Wheeler has published essays in The Washington Post, Women in Higher Education, Religion and Politics, and other venues, in addition to scholarly articles in leading journals.

Panelists

Molly Bassett, Associate Professor, Georgia State University

Dr. Bassett’s scholarship aims at understanding the intersection of religion and the natural world in Aztec and Nahua cultures. In her first book, The Fate of Earthly Things: Aztec Gods and God-Bodies (University of Texas Press 2015), she explores concepts of god (teotl) and deity embodiment (teixiptla) in Bernardino de Sahagún’s Florentine Codex (c. 1580). Dr. Bassett argues that the Nahuatl term “teotl” carried a set of five culturally dependent denotations. In addition, particular processes of ritual manufacture, such as the wearing of flayed skin and deity paraphernalia, led to the transformation of ordinary materials, including human beings, into living god-bodies. Dr. Bassett’s current project investigates the distinction (or lack thereof) between the natural and supernatural worlds through the Florentine Codex’s descriptions of key features of the environment, such as ocelots, poisonous fish, and mountains. In this work, she proposes quimilli, “bundle” as an organizational metaphor for the homologies Nahuas recognize(d) in the super/natural world.

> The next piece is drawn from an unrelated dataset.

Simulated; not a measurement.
{"formula": "Li7Fe5O12", "space_group": "C2", "property": "orbital make-up of the electronic states", "method": {"name": "r²SCAN+U (U = 2.5 eV on Fe), with Löwdin's projections of the states", "program": "our DFT code", "known_error": "In our tests on eleven compounds of Cr to Ni, VASP's U, which acts on other orbitals than our DFT code's, gave the d states 1 to 9 points more of the valence edge, in one made the lowest empty state another band's, and moved the d states' centre up by up to 0.4 eV and the anion's p down by up to 0.6 in the five where those were compared, while another choice of orbitals often changes a share by 10 to 60% of itself."}, "notes": ["Our DFT code projects the states on free atoms' orbitals, made orthogonal by Löwdin's method, and our own script averages over energy, so counts and shares are approximate.", "A shell's centre is the mean energy of the middle 80% of its filled states, over all its element's atoms, and its marks are the means around their 10% and 90% points. Its count includes its share of the bonds, so a formally empty shell has one too.", "What a shell has below the lowest energy that is counted, as in the 2s bands of N, O and F, is left out, so its count can be short.", "Energies are from the valence-band top, and states are counted down to −12 eV. A shell may have gaps between its marks, so its centre is a mean and needn't be a level. Weight in a distant band can pull a mark far out, and the centre too.", "The U lowers the filled states of the shell that it acts on and raises the empty ones, so these figures depend on its size.", "The shares of the highest filled and the lowest empty state are means over any states that are degenerate with them. Those within 0.3 eV can differ, since a flatter band nearby can outweigh that state.", "The rest of the states lies in shells that aren't named, such as most elements' outer s, or in no orbital, as between the atoms. Most metals' empty p shells aren't projected on, so their neighbours' counts and shares take in part of that weight.", "The remaining notes are on the crystal's structure and ground state.", "In our tests on oxides, the gap in r²SCAN with a U missed measured ones by 0.5 eV on average, and was about as often too wide as too narrow.", "r²SCAN+U can choose the wrong magnetic order, or give one to a crystal that really has none."], "caution": "The crystal's structure or ground state is in some doubt; see the notes after the results.", "values": {"filled_shells": {"Fe 3d": {"electrons_per_atom": 5.7, "centre_eV": -5.73, "lower_mark_eV": -7.1, "upper_mark_eV": -2.0}, "O 2p": {"electrons_per_atom": 5.2, "centre_eV": -2.69, "lower_mark_eV": -5.5, "upper_mark_eV": -0.8}}, "shares_within_0.3_eV_of_the_valence_band_top_percent": {"O 2p": 79, "Fe 3d": 19, "the rest": 3}, "shares_within_0.3_eV_of_the_conduction_band_bottom_percent": {"O 2p": 63, "Fe 3d": 32, "the rest": 5}, "shares_of_the_highest_filled_state_percent": {"O 2p": 80, "Fe 3d": 18, "the rest": 2}, "shares_of_the_lowest_empty_state_percent": {"O 2p": 63, "Fe 3d": 32, "the rest": 5}}, "structure": {"cell": {"a": 5.165, "b": 8.584, "c": 9.481, "beta": 98.09}, "sites": [["Li", "2a", 0, 0, 0], ["Li", "2a", 0, 0.3263, 0], ["Li", "2b", 0, 0.4939, 0.5], ["Li", "4c", 0.2405, 0.6594, 0.7512], ["Li", "4c", 0.2408, 0.8339, 0.2411], ["Fe", "2a", 0, 0.6708, 0], ["Fe", "2b", 0, 0.1661, 0.5], ["Fe", "2b", 0, 0.822, 0.5], ["Fe", "4c", 0.2449, 0.4923, 0.2441], ["O", "4c", 0.0961, 0.9946, 0.3685], ["O", "4c", 0.098, 0.5113, 0.8764], ["O", "4c", 0.121, 0.8262, 0.8806], ["O", "4c", 0.1414, 0.3273, 0.3776], ["O", "4c", 0.1443, 0.6601, 0.3817], ["O", "4c", 0.1716, 0.1619, 0.8881]], "relaxed_in": "r²SCAN+U (U = 2.5 eV on Fe)", "starting_structure": "a calculated one from the Materials Project"}, "ground_state": {"method": "r²SCAN+U", "program": "our DFT code", "energy_above_hull_meV_per_atom": 16, "magnetic_order": "antiferromagnetic", "kind_of_order_is_decided_in_this_method": false}, "notes_on_the_results": {"notes": ["The remaining notes are on the crystal's structure and ground state.", "The magnetic order is undecided, since the lowest states are too close to rank with confidence."]}, "run_times": {"this_property": ["Our DFT code, r²SCAN+U single point with density of states (48 atoms, 72 k-points, 462-point k-mesh for the density of states, spin-polarised): 12 min on 16 vCPUs (Intel Xeon)."]}}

Morgan Shipley, Associate Professor of Religious Studies, Foglio Endowed Chair in Spirituality, Associate Chair for Undergraduate Studies, Michigan State University

Morgan Shipley is the Inaugural Foglio Endowed Chair of Spirituality and Associate Professor of Religious Studies at Michigan State University. His research, projects, teaching, and work related to the Chair focus on 1) understanding mystical and esoteric new religions that highlight spirituality as opposed to institutional religiosity, 2) positioning individuals and groups who increasingly identify as spiritual but not religious, and 3) situating the nature and manifestations of secular spirituality.

 

Kayla Renée Wheeler, Assistant Professor, Gender and Diversity Studies Program, Xavier University

Dr. Wheeler was born in Cleveland, Ohio and is a third generation Ohioan.  She is a first-generation college graduate.  Dr. Wheeler earned her Ph.D. in Religious Studies with a concentration in Islam in America from the University of Iowa in 2017.  Her research explores Black Muslim women’s material culture, digital religion, and contemporary Islam in the Americas. She is writing a book entitiled, Fashioning Black Islam, which provides a history of Black Muslim fashion in the United States from the 1930s to the present. She is also working on a digital humanities project, Mapping Malcolm’s Boston, which explores Malcolm X’s life in Boston from the 1940s to 1950s. Dr. Wheeler is the curator of the award-winning Black Islam Syllabus.